◆ **Requirement**
Please retype every entry below, keeping it exactly the same.
-=-=-=-=-
ScRhSe in F-43m
functional: the relaxation of a second structure type (r2SCAN)
DFT energy gap difference (ZrBeSi-type minus starting phase): 0.00 eV
ΔV/V for the transformation to the ZrBeSi structure type: -4.6 %

YRhTe in F-43m
functional: the relaxation of a second structure type (r2SCAN)
DFT energy gap difference (ZrBeSi-type minus starting phase): -0.61 eV
ΔV/V for the transformation to the ZrBeSi structure type: -2.9 %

Zr2O3 (space group P-3m1, trigonal) by DFT-r2SCAN => net spin moment 0.00 μ_B/atom
Sr4Hf3Si(BO3)8 (space group P-1, triclinic) by r2SCAN+rVV10 => net spin moment 0.00 μ_B/atom
Y2C2Te (space group Pnma, orthorhombic), (112) slab by r2SCAN+rVV10 => electron work function 2.51 eV
Ti2Fe2Os2AlSb (space group P-4m2, tetragonal) by DFT-r2SCAN => volume 13.9 Å³ per atom
Zr3WOs3 (space group R-3, rhombohedral), (11-20) slab by DFT-r2SCAN => surface formation energy 2.44 J m-2
RbY3F10 (space group Fm-3m, cubic) by DFT-r2SCAN => volume 13.9 Å³ per atom [experimental value: RbY3F10 (P63mc): volume 13.91 Å³/atom (293 K, diffraction)]
BaLa2Cu2N3 (space group I4/mmm) by DFT-r2SCAN => net spin moment 0.00 μ_B/atom
LiMg2Pd2 (space group I4/mmm, tetragonal) by DFT-r2SCAN => B_0 67 GPa
Hf2Ta4Rh5Ir2Sb7 (space group P1, triclinic) by DFT-r2SCAN => E_f -0.72 eV/atom
CaTh4(AsO4)6 (space group P1, triclinic) by DFT-r2SCAN => G 38 GPa, Young modulus 93 GPa
Sc4SnO (space group C2/c), (100) surface by DFT-r2SCAN => surface formation energy 1.13 J m-2
ThZr5C2N4 (space group P21/m, monoclinic) by DFT-r2SCAN => volume 13.3 Å³ per atom
NdZnAsO (space group P63mc) by DFT-r2SCAN (remark: 4f moments left out) => net spin moment 0.00 μ_B/atom
ZrIr2Zn (space group Cmcm, orthorhombic) by DFT-r2SCAN => net spin moment 0.00 μ_B/atom
Ni7PdGa16S32 (space group C2/m, monoclinic) by r2SCAN+rVV10 => volume 19.5 Å³ per atom
Hg6Cd11SnSe6S12 (space group P1) by r2SCAN+rVV10 => net spin moment 0.00 μ_B/atom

* Ta₈Cu (space group No. 139): HSE06 theoretical bandgap 0.00 eV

Calculated properties

G0W0 with spin-orbit coupling run on ReHgO4 (P-1) finished: computed VBM–CBM gap = 4.21 eV
r²SCAN run on MoMg2SrN4 (I-42m) finished: computed Kane parameter Ep for the transition across the lowest direct bandgap = 0.94 eV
Computed values

* V3Ir2Ga3 in P-62m, No. 189: DFT-r2SCAN resistivity times mean free path along worst axis 56.8 ×10⁻¹⁶ Ω m²
* BaPd3In in Imma, No. 74: DFT-r2SCAN states at the Fermi level per eV per atom of its element (Ba 5d) 0.17, states at the Fermi level per eV per atom of its element (Pd 4d) 0.13, states at the Fermi level per eV per atom of its element (In 5s) 0.036, states at the Fermi level per eV per atom of its element (In 5p) 0.49
* BaSr2LaPt in P4/mmm: DFT-r2SCAN unscreened plasma energy of free electrons 2.29 eV, least unscreened plasma energy over polarisations 2.19 eV, lowest plasmon 8.14 eV, plasmonic quality −ε1/ε2 at 633 nm 0.25, sunlight absorbed by an opaque piece 46 %, daylight through a 10 nm film 41 %
* Sc6C2NS2 in C2/m: DFT-r2SCAN nearest neighbours (Sc–N) 2.28 Å, nearest neighbours (Sc–C) 2.29 Å, nearest neighbours (Sc–S) 2.59 Å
-=-=-=-=-
◆ **Exercise output**
ScRhSe in F-43m
functional: the relaxation of a second structure type (r2SCAN)
DFT energy gap difference (ZrBeSi-type minus starting phase): 0.00 eV
ΔV/V for the transformation to the ZrBeSi structure type: -4.6 %

YRhTe in F-43m
functional: the relaxation of a second structure type (r2SCAN)
DFT energy gap difference (ZrBeSi-type minus starting phase): -0.61 eV
ΔV/V for the transformation to the ZrBeSi structure type: -2.9 %

Zr2O3 (space group P-3m1, trigonal) by DFT-r2SCAN => net spin moment 0.00 μ_B/atom
Sr4Hf3Si(BO3)8 (space group P-1, triclinic) by r2SCAN+rVV10 => net spin moment 0.00 μ_B/atom
Y2C2Te (space group Pnma, orthorhombic), (112) slab by r2SCAN+rVV10 => electron work function 2.51 eV
Ti2Fe2Os2AlSb (space group P-4m2, tetragonal) by DFT-r2SCAN => volume 13.9 Å³ per atom
Zr3WOs3 (space group R-3, rhombohedral), (11-20) slab by DFT-r2SCAN => surface formation energy 2.44 J m-2
RbY3F10 (space group Fm-3m, cubic) by DFT-r2SCAN => volume 13.9 Å³ per atom [experimental value: RbY3F10 (P63mc): volume 13.91 Å³/atom (293 K, diffraction)]
BaLa2Cu2N3 (space group I4/mmm) by DFT-r2SCAN => net spin moment 0.00 μ_B/atom
LiMg2Pd2 (space group I4/mmm, tetragonal) by DFT-r2SCAN => B_0 67 GPa
Hf2Ta4Rh5Ir2Sb7 (space group P1, triclinic) by DFT-r2SCAN => E_f -0.72 eV/atom
CaTh4(AsO4)6 (space group P1, triclinic) by DFT-r2SCAN => G 38 GPa, Young modulus 93 GPa
Sc4SnO (space group C2/c), (100) surface by DFT-r2SCAN => surface formation energy 1.13 J m-2
ThZr5C2N4 (space group P21/m, monoclinic) by DFT-r2SCAN => volume 13.3 Å³ per atom
NdZnAsO (space group P63mc) by DFT-r2SCAN (remark: 4f moments left out) => net spin moment 0.00 μ_B/atom
ZrIr2Zn (space group Cmcm, orthorhombic) by DFT-r2SCAN => net spin moment 0.00 μ_B/atom
Ni7PdGa16S32 (space group C2/m, monoclinic) by r2SCAN+rVV10 => volume 19.5 Å³ per atom
Hg6Cd11SnSe6S12 (space group P1) by r2SCAN+rVV10 => net spin moment 0.00 μ_B/atom

* Ta₈Cu (space group No. 139): HSE06 theoretical bandgap 0.00 eV

Calculated properties

G0W0 with spin-orbit coupling run on ReHgO4 (P-1) finished: computed VBM–CBM gap = 4.21 eV
r²SCAN run on MoMg2SrN4 (I-42m) finished: computed Kane parameter Ep for the transition across the lowest direct bandgap = 0.94 eV
Computed values

* V3Ir2Ga3 in P-62m, No. 189: DFT-r2SCAN resistivity times mean free path along worst axis 56.8 ×10⁻¹⁶ Ω m²
* BaPd3In in Imma, No. 74: DFT-r2SCAN states at the Fermi level per eV per atom of its element (Ba 5d) 0.17, states at the Fermi level per eV per atom of its element (Pd 4d) 0.13, states at the Fermi level per eV per atom of its element (In 5s) 0.036, states at the Fermi level per eV per atom of its element (In 5p) 0.49
* BaSr2LaPt in P4/mmm: DFT-r2SCAN unscreened plasma energy of free electrons 2.29 eV, least unscreened plasma energy over polarisations 2.19 eV, lowest plasmon 8.14 eV, plasmonic quality −ε1/ε2 at 633 nm 0.25, sunlight absorbed by an opaque piece 46 %, daylight through a 10 nm film 41 %
* Sc6C2NS2 in C2/m: DFT-r2SCAN nearest neighbours (Sc–N) 2.28 Å, nearest neighbours (Sc–C) 2.29 Å, nearest neighbours (Sc–S) 2.59 Å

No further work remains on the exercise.